Benign Inflation Data To Bolster Market Rally: 5 Top Picks

On Mar 12, the Department of Labor released Consumer Price Index (“CPI”) data for the month of February. Although inflation rose for the first time in four months, the data was in line with the consensus estimate and in fact saw a decline from the previous month on a year-over-year basis. Notably, core CPI, a key inflation metric, came in below expectation.

Market watchers are of the view that tamed inflation will allow the Fed to continue with its dovish monetary stance. All these positives will strengthen investors’ confidence in risky assets like equities. Consequently, it will be prudent to invest in stocks with strong growth potential and a favorable Zacks Rank.

Impressive CPI Data for February

The CPI for February came in at 0.2%, in line with the consensus estimate. Year over year, the cost of living index has declined to 1.5% in February compared with 1.6% in January.

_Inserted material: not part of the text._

We ran r2SCAN+rVV10 on a neutral Cd vacancy in MgCd3Te4 in P-43m (Cd-rich) and found that its ΔE_f is 3.14 eV. We ran r2SCAN on the neutral Sr vacancy in Sr2Rh2Sb in C2/c, no. 15 (Sr-rich) and found that its ΔE_f is 2.62 eV. When the neutral O vacancy in Ni15O16 in R-3m, no. 166 (O-rich) is calculated with r2SCAN, the ΔE_f is 2.86 eV. When the neutral S vacancy in Cu2ZnSnTe2S2 in C2, no. 5 (S-rich) is calculated with r2SCAN+rVV10, the ΔE_f is 2.21 eV. When the neutral Fe vacancy in MoSi2-type FeAl2 in I4/mmm, no. 139 (Fe-rich) is calculated with r2SCAN, the ΔE_f is 1.68 eV. When the neutral O vacancy in CaCdHf2O6 in R3, no. 146 (O-rich) is calculated with r2SCAN, the ΔE_f is 5.37 eV. When a neutral Sr vacancy in Sr2NiRh in R3m (Sr-rich) is calculated with r2SCAN, the ΔE_f is 2.57 eV. We ran r2SCAN+rVV10 on the neutral Bi vacancy in LiBiTe2 in R-3m, no. 166 (Bi-rich) and found that its ΔE_f is 2.75 eV. We ran r2SCAN on the neutral N vacancy in YThN2 in P4/mmm, no. 123 (N-rich) and found that its ΔE_f is 4.24 eV. We ran r2SCAN on the neutral Cu vacancy in AgCuCdSnSe4 in I-4, no. 82 (Cu-rich) and found that its ΔE_f is 0.67 eV. When a neutral Te vacancy in ZnTe in F-43m (Te-rich) is calculated with r2SCAN+rVV10, the ΔE_f is 3.56 eV. We ran r2SCAN on the neutral Ti vacancy in CaTi(BO3)2 in R-3, no. 148 (Ti-rich) and found that its ΔE_f is 15.84 eV. When the neutral N vacancy in Zr3N4 in Cmcm, no. 63 (N-rich) is calculated with r2SCAN, the ΔE_f is 1.62 eV. When the neutral Al vacancy in InAlSe3 in P61, no. 169 (Al-rich) is calculated with r2SCAN, the ΔE_f is 4.45 eV. When the neutral Ir vacancy in NiIr3 in I4/mmm, no. 139 (Ir-rich) is calculated with r2SCAN, the ΔE_f is 1.67 eV. We ran r2SCAN+rVV10 on a neutral Te vacancy in arsenopyrite-type RuSbTe in P21/c (Te-rich) and found that its ΔE_f is 4.04 eV. When a neutral Co vacancy in Mn2Co3Si in Cmmm (Co-rich) is calculated with r2SCAN, the ΔE_f is 1.82 eV. We ran r2SCAN on the neutral Se vacancy in TlAgCd2Se4 in Cm, no. 8 (Se-rich) and found that its ΔE_f is 0.90 eV. When the neutral O vacancy in Sr4CaO5 in R-3m, no. 166 (O-rich) is calculated with r2SCAN, the ΔE_f is 6.94 eV. When the neutral Ni vacancy in CoNiPt2 in P4/mmm, no. 123 (Ni-rich) is calculated with r2SCAN, the ΔE_f is 1.07 eV. When the neutral Ga vacancy in Zr2TiGaC2 in P63/mmc, no. 194 (Ga-rich) is calculated with r2SCAN, the ΔE_f is 2.48 eV. We ran r2SCAN on the neutral O vacancy in La2SnO5 in Pnma, no. 62 (O-rich) and found that its ΔE_f is 3.39 eV. When the neutral O vacancy in Mg2NiNb2O8 in C2/c, no. 15 (O-rich) is calculated with r2SCAN, the ΔE_f is 5.69 eV. We ran r2SCAN+U on a neutral O vacancy in Li3FeCr2O6 in C2/m (O-rich) and found that its ΔE_f is 5.09 eV. When the neutral O vacancy in Cs2Zr(BO3)2 in R-3m, no. 166 (O-rich) is calculated with r2SCAN, the ΔE_f is 6.74 eV. When the neutral Pt vacancy in NiAs-type PtSn (Pt-rich) is calculated with PBEsol, the ΔE_f is 1.39 eV. When the neutral Mo vacancy in La4MgMo2O12 in C2/m, no. 12 (Mo-rich) is calculated with r2SCAN+U, the ΔE_f is 4.91 eV. We ran r2SCAN on the neutral O vacancy in BaTiGeSi2O9 in Ama2, no. 40 (O-rich) and found that its ΔE_f is 3.59 eV. When the neutral Se vacancy in Rb2PdSe2 in Immm, no. 71 (Se-rich) is calculated with r2SCAN, the ΔE_f is 2.77 eV. We ran r2SCAN+rVV10 on the neutral In vacancy in InSbSe in Pm, no. 6 (In-rich) and found that its ΔE_f is 2.27 eV. We ran r2SCAN on the neutral N vacancy in Y3Zr2N4 in P-3m1, no. 164 (N-rich) and found that its ΔE_f is 4.19 eV. When the neutral O vacancy in BaNb2V2O11 in R-3m, no. 166 (O-rich) is calculated with r2SCAN, the ΔE_f is 4.61 eV.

February’s yearly CPI gain is the smallest since September 2016.

However, core CPI –- the key inflation metric, which excludes erratic price changes of food and energy –- rose 0.1% in February, below the consensus estimate of 0.2%. Year over year, core CPI declined to 2.1% compared with 2.2% in January.

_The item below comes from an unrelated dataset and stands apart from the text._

DFT results

When tetragonal Ga2PoSe2 (No. 109) is calculated with r2SCAN shifted to the HSE06 gap+SOC, the calculated onset above band gap is 0.15 eV, the onset of direct absorption at 10 per μm is 2.41 eV, the direct absorption at 589 nm is 3.0 per μm and the efficiency of an ideal solar cell 0.5 μm thick by direct absorption is 24.0 %. We ran r2SCAN+rVV10 shifted to the HSE06 gap on tetragonal Tl2CuBr4 (No. 123) and found that its calculated onset above band gap is 0.14 eV, its onset of direct absorption at 10 per μm is 1.88 eV and its efficiency of an ideal solar cell 0.5 μm thick by direct absorption is 22.8 %.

February’s CPI data was tamed despite a tight labor market.  Hourly wage rate grew 0.4% in February compared with the consensus estimate of 0.3%. Inflation-adjusted hourly wage grew 0.3%. The unemployment rate also declined to the historic low level of 3.8% from 4% in January.  

Fed Likely to Maintain Dovish Stance

The benchmark inflation rate that the Federal Reserve follows is 2%. For as long as, inflation remains below 2%, the central bank will be unlikely to take an aggressive stance for rate hike. The last available core personal consumption expenditure (PCE) index –- the Fed’s most-favored inflation gauge –- was also 1.9% in December while February CPI stood at 1.5%.

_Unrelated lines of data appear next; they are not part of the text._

First-principles data

Formula  Space group  System  Functional  Remark  Calculated band gap [eV]  measured
HfSSe  R3m  nanosheet, 4 layers  PBE0@PBE  -  1.57  -
Ga₅InP₅As  P1  -  r2SCAN  -  0.77  -
PtPdGe₂  Pmc2₁  -  AM05  -  0.00  -
Na₂LiN₃C₃O₃  Cm  -  PBEsol  -  4.45  -
ordered Cd₀.₇₅Hg₀.₂₅S₀.₅Se₀.₅  Cm  (010) slab, 10.8 Å film  PBE  -  1.16  -
Pd3In  -  (100) film, about 8 Å thick ({110} on the underlying tetragonal axes), with Mg for the outermost In  PBEsol  -  0.00  -
LaYO₃  P3m1  (11-20) slab, 7.6 Å film  WC  -  3.36  -
BiCrS2Br2  Pmm2  sheet, 1 layer  vdW-DF2  -  0.00  -
Fe4Co  C2/m  (100) surface, 10.4 Å film  PBEsol  doubtful  0.00  -
Pb3ZrTi2O9  Pm  -  rSCAN  -  2.38  -
3R-MoSSe  -  nanosheet, 1 layer  HSE06@PBE  -  2.26  MoSSe (P3m1): optical gap = 1.68 eV (film, 1 layer, photoluminescence)
ordered GaP₀.₅As₀.₅  P3m1  (11-20) slab, 3.9 Å film  PBEsol  -  1.82  bulk GaP0.5As0.5 (alloy, F-43m): band gap = 2.05 eV
2H-WTe2  P63/mmc  sheet, 2 layers  PBE  -  1.02  WTe2 (1T' monolayer, Pmn21): band gap = 0.06 eV (monolayer, film, ARPES)
Hf₃W₃Sb₂  R32  -  AM05  -  0.00  -
ordered SnPtS₃.₅Se₀.₅  Cm  nanosheet, 1 layer  r2SCAN+D3(BJ)  -  1.86  -
ordered ScAs₀.₅P₀.₅  P4/mmm  -  HSEsol  -  0.00  -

On Jan 30, Fed chair Jerome Powell said that the central bank will maintain its dovish monetary stance at least for the time being. Notably, the Fed’s aggressive monetary stance in 2018 was largely held responsible by industry watchers for the stock market mayhem in the fourth quarter. On Feb 27, in his testimony before the House Committee, Powell said that the central bank will not downsize its $4 trillion balance sheet this year.